Boards Are Choosing Record Levels of Internal Candidates for CEO

Two separate studies of the backgrounds of new CEOs came to one notable and perhaps surprising conclusion: Boards are hiring internal candidates for a record share of CEOs at American companies.

Fully 85% of U.S.’ currently sitting CEOs came from internal appointments, up from 78%, compared with their predecessor class of 2012, concluded executive-recruitment firm Russell Reynolds Associates, after examining the background of more than 1,000 chiefs from 2015 data.

Spencer Stuart, also an executive-recruiter, echoed that conclusion in a just-reported study for the Wall Street Journal, which showed that about 80% of companies in the S&P 500 that chose a new CEO last year promoted an insider, the highest proportion of internal appointments since the firm began tracking CEO transitions at big businesses in 2004. It also represented a 20-percentage-point jump since 2012.

“The profile of recently appointed CEOs has not changed as dramatically as the environments that surround them.”

The shift reflects the fact that “boards are getting much better at CEO succession planning,” James Citrin, head of the North American CEO practice for Spencer Stuart, told the Journal.
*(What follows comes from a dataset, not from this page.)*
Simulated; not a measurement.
{"formula": "Ti4NbC3N2", "space_group": "R-3m", "property": "orbital make-up of the electronic states", "method": {"name": "r²SCAN, with Löwdin's projections of the states", "program": "our DFT code", "known_error": "In our tests on 61 crystals, our DFT code and VASP agreed within 0.05 eV on a centre and 1 point on a share nine times in ten, but another choice of orbitals often changes a share by 10 to 60% of itself, and typically moves a centre by 0.1 eV, or by 0.3 for an early metal's d and 0.7 for a metal's p."}, "notes": ["Our DFT code projects the states on free atoms' orbitals, made orthogonal by Löwdin's method, and our own script averages over energy, so counts and shares are approximate.", "A shell's centre is the mean energy of the middle 80% of its filled states, over all its element's atoms, and its marks are the means around their 10% and 90% points. Its count includes its share of the bonds, so a formally empty shell has one too.", "What a shell has below the lowest energy that is counted, as in the 2s bands of N, O and F, is left out, so its count can be short.", "Energies are from the Fermi level, and states are counted down to −12 eV. A shell may have gaps between its marks, so its centre is a mean and needn't be a level. Weight in a distant band can pull a mark far out, and the centre too.", "Densities of states are of both spins, and are converged to about 5%, except beside narrow peaks and in dips. Those at the Fermi level are averaged over about 0.1 eV, so beside a steep edge they take in its tail.", "The rest of the states lies in shells that aren't named, such as most elements' outer s, or in no orbital, as between the atoms. Most metals' empty p shells aren't projected on, so their neighbours' counts and shares take in part of that weight."], "structure": {"cell": {"a": 3.056, "c": 37.485}, "sites": [["Ti", "6c", 0, 0, 0.199], ["Ti", "6c", 0, 0, 0.4008], ["Nb", "3a", 0, 0, 0], ["C", "3b", 0, 0, 0.5], ["C", "6c", 0, 0, 0.2976], ["N", "6c", 0, 0, 0.1008]], "relaxed_in": "r²SCAN", "starting_structure": "a calculated one, made by putting other elements into a structure from the Materials Project or the Crystallography Open Database and relaxing it with the learned potential PET-OMat"}, "values": {"filled_shells": {"Ti 3d": {"electrons_per_atom": 2.5, "centre_eV": -3.91, "lower_mark_eV": -7.3, "upper_mark_eV": -0.9}, "Nb 4d": {"electrons_per_atom": 3.7, "centre_eV": -4.28, "lower_mark_eV": -8.6, "upper_mark_eV": -1.1}, "C 2p": {"electrons_per_atom": 3.3, "centre_eV": -4.02, "lower_mark_eV": -6.0, "upper_mark_eV": -2.1}, "N 2p": {"electrons_per_atom": 4.2, "centre_eV": -4.98, "lower_mark_eV": -6.4, "upper_mark_eV": -2.8}}, "states_at_the_fermi_level_per_eV_per_atom": 0.29, "mean_states_per_eV_per_atom_in_ranges_from_the_fermi_level": {"−1.5 to 0 eV": 0.19, "−0.3 to 0 eV": 0.28, "0 to 0.3 eV": 0.31, "0 to 1.5 eV": 0.48}, "shares_at_the_fermi_level_percent": {"Ti 3d": 62, "Nb 4d": 16, "C 2p": 12, "N 2p": 7, "the rest": 2}, "states_at_the_fermi_level_per_eV_per_atom_of_its_element": {"Ti 3d": 0.45, "Nb 4d": 0.47, "C 2p": 0.11, "N 2p": 0.11}}, "ground_state": {"method": "r²SCAN", "program": "our DFT code", "energy_above_hull_meV_per_atom": 10, "magnetic_order": "none"}, "notes_on_the_results": {"notes": ["Within 1.5 eV of the Fermi level the density of states, per eV and atom and averaged over about 0.1 eV, is highest (0.78) at the upper end of that range. Within 1.5 eV of the Fermi level it is lowest (0.11) at −1.20 eV."]}, "run_times": {"this_property": ["Our DFT code, r²SCAN single point with density of states (10 atoms, 13×13×13 k-mesh, 25×25×25 k-mesh for the density of states): 46 s on 16 vCPUs (AMD EPYC)."]}}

Russell Reynolds noted, “The profile of recently appointed CEOs has not changed as dramatically as the environments that surround them,” citing, among other factors, the greater demands that boards have placed on their CEO selections in terms of diversity of background and experience, often including a functional leadership role and a prior position running a P&L business.

According to the Spencer Stuart research, “The ability to run sizable operations and inspire staff no longer suffices. Boards now want leaders with a range of experiences, including working abroad, cross-functional roles and public-company directorships,” the Journal reports.

Board members especially focused on the value of operating abroad, Spencer Stuart found. Nearly three-quarters of chief executives had worked internationally or oversaw a global function, and their average shareholder return was far higher than CEOs without this background.

Indeed, Russell Reynolds observed, “Given all the evidence of disruption and talk of innovation, one might have expected far more changes in the type of CEOs chosen. If anything, it appears boards are just finding new ways to land at a relatively safe and proven option.”

The vast majority of CEOs selected in the last few years, according to Russell Reynolds’ research, remain long-time company insiders. Even when the predecessor lasted less than three years, robbing the company time to plan an orderly succession, boards in the U.S. still chose an internal successor 73% of the time, the firm found. “And a growing share of recently appointed CEOs already have held a CEO role,” Russell Reynolds said.